# What you need to do
1: List every generation that the passage on generational wealth mentions by name, giving each one once.
2: Use the passage on generational wealth to answer these questions.
(a) What share of the population did boomers represent in 1990?
(b) What was the wealth-to-population ratio of Gen Xers in 2008?
(c) What was the collective wealth of millennials and older Gen Z in the first quarter of 2024?

##### Supplied passage #####

Not all Americans are in those three generations, certainly not in 1990 when it started. In 2019 maybe 3% of the population was older than boomers, and maybe 15% were younger than millennials.

Here's the article it comes from.

One big issue is that the generations aren't the same size. The article explains:

So we can say that in 1990, boomers owned 21 percent of the nation’s wealth and represented 31 percent of the population, for a wealth-to-population ratio of 0.68 — each percentage point of the total U.S. population represented by boomers, in other words, owned 0.68 percent of the wealth.

In 2008, on the other hand, Gen Xers owned 9 percent of the wealth and made up 22 percent of the population, for a wealth-to-population ratio of 0.41.

That’s a smaller generational deficit than the raw numbers suggest, but it’s still a significant one. It illustrates the size of the financial hole today’s young adults are in relative to their parents. It’s a hole they’ll never truly be able to dig out of, given the way that money draws other money to itself via the gravitational pull of compound interest: The less money you start out with, the less you’ll make during the rest of your life.

In addition to the problem of different generations having different percentages of a shifting population denominator, the graph also has to deal with a shifting wealth denominator. Americans cumulatively were much wealthier in 2019 than 1990.

Plus, the interesting thing is that since this chart ends in 2019, the stock market and housing prices have boomed. Millennial wealth tripled between 2019 and 2024:

In the first quarter of 2024, the collective wealth of millennials and older Gen Z stood at $14.2 trillion, up from $4.5 trillion four years earlier, according to the Federal Reserve.

##### Data shown #####

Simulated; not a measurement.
{"formula": "BaSnGeO5", "space_group": "C2/c", "property": "effective masses", "method": {"name": "r²SCAN without spin–orbit coupling or phonons, as the bare bands' conductivity masses, averaged over each edge's carriers at 300 K", "program": "The DFT code and BoltzTraP2 26.3.1", "known_error": "We have no test on bands as narrow as its holes', whose masses depend strongly on the functional, and whose real carriers often hop as small polarons, while in our tests the electrons' masses of 12 semiconductors were 8% off HSE06's."}, "notes": ["A carrier's mass is the harmonic mean over directions.", "The distance to the next band is the least at one k-point, among the states within 0.1 eV of the edge.", "Coordinates of k are in the reciprocal axes of the conventional cell.", "The remaining notes are on the crystal's structure and ground state.", "The gap in r²SCAN is typically 20 to 30% too narrow, by our tests."], "structure": {"cell": {"a": 7.101, "b": 9.57, "c": 7.412, "beta": 113.46}, "sites": [["Ba", "4e", 0, 0.3382, 0.25], ["Sn", "4a", 0, 0, 0], ["Ge", "4e", 0, 0.6918, 0.25], ["O", "4e", 0, 0.0688, 0.25], ["O", "8f", 0.096, 0.2026, 0.6099], ["O", "8f", 0.1896, 0.4205, 0.9142]], "relaxed_in": "r²SCAN", "starting_structure": "a calculated one from the Alexandria database"}, "values": {"electron_mass_mₑ": 0.36, "electron_masses_by_direction_mₑ": {"at 2° from a": 0.39, "across that direction": 0.35}, "electron_density_of_states_mass_mₑ": 0.35, "effective_density_of_conduction_states_at_300_K_per_cm3": 5.3e+18, "conduction_bottom_at": "Γ", "distance_to_the_next_conduction_band_eV": 2.46, "hole_mass_mₑ": 3.2, "hole_masses_by_direction_mₑ": {"at 11° from [10−1]": 1.5, "at 8° from [101]": 4.4, "along b": 21}, "hole_density_of_states_mass_mₑ": 6.9, "effective_density_of_valence_states_at_300_K_per_cm3": 4.5e+20, "valence_top_at": "near k = (0.41, 0.07, −0.03)", "distance_to_the_next_valence_band_eV": 0.18}, "ground_state": {"method": "r²SCAN", "program": "dft", "energy_above_hull_meV_per_atom": 19, "magnetic_order": "none"}, "run_times": {"this_property": ["r²SCAN single point with band energies, 5 runs (16 atoms, 45 k-points): from 11 s (bands at 77 k-points) to 22 s (bands at 320 k-points) on 16 vCPUs (AMD EPYC), summing to 82 s.", "r²SCAN single point with band energies (16 atoms, 45 k-points, bands at 1 k-point): 10 s on 4 vCPUs (AMD EPYC).", "BoltzTraP2, band interpolation and Boltzmann transport (16 atoms, 6 bands, 597 irreducible k-points): 9 s on 4 vCPUs (AMD EPYC).", "Together these used 23 vCPU-minutes."]}}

#####

# Answers in order
1:
- Boomers
- Gen Xers
- Millennials
- Gen Z

2:
(a) 31 percent
(b) 0.41
(c) $14.2 trillion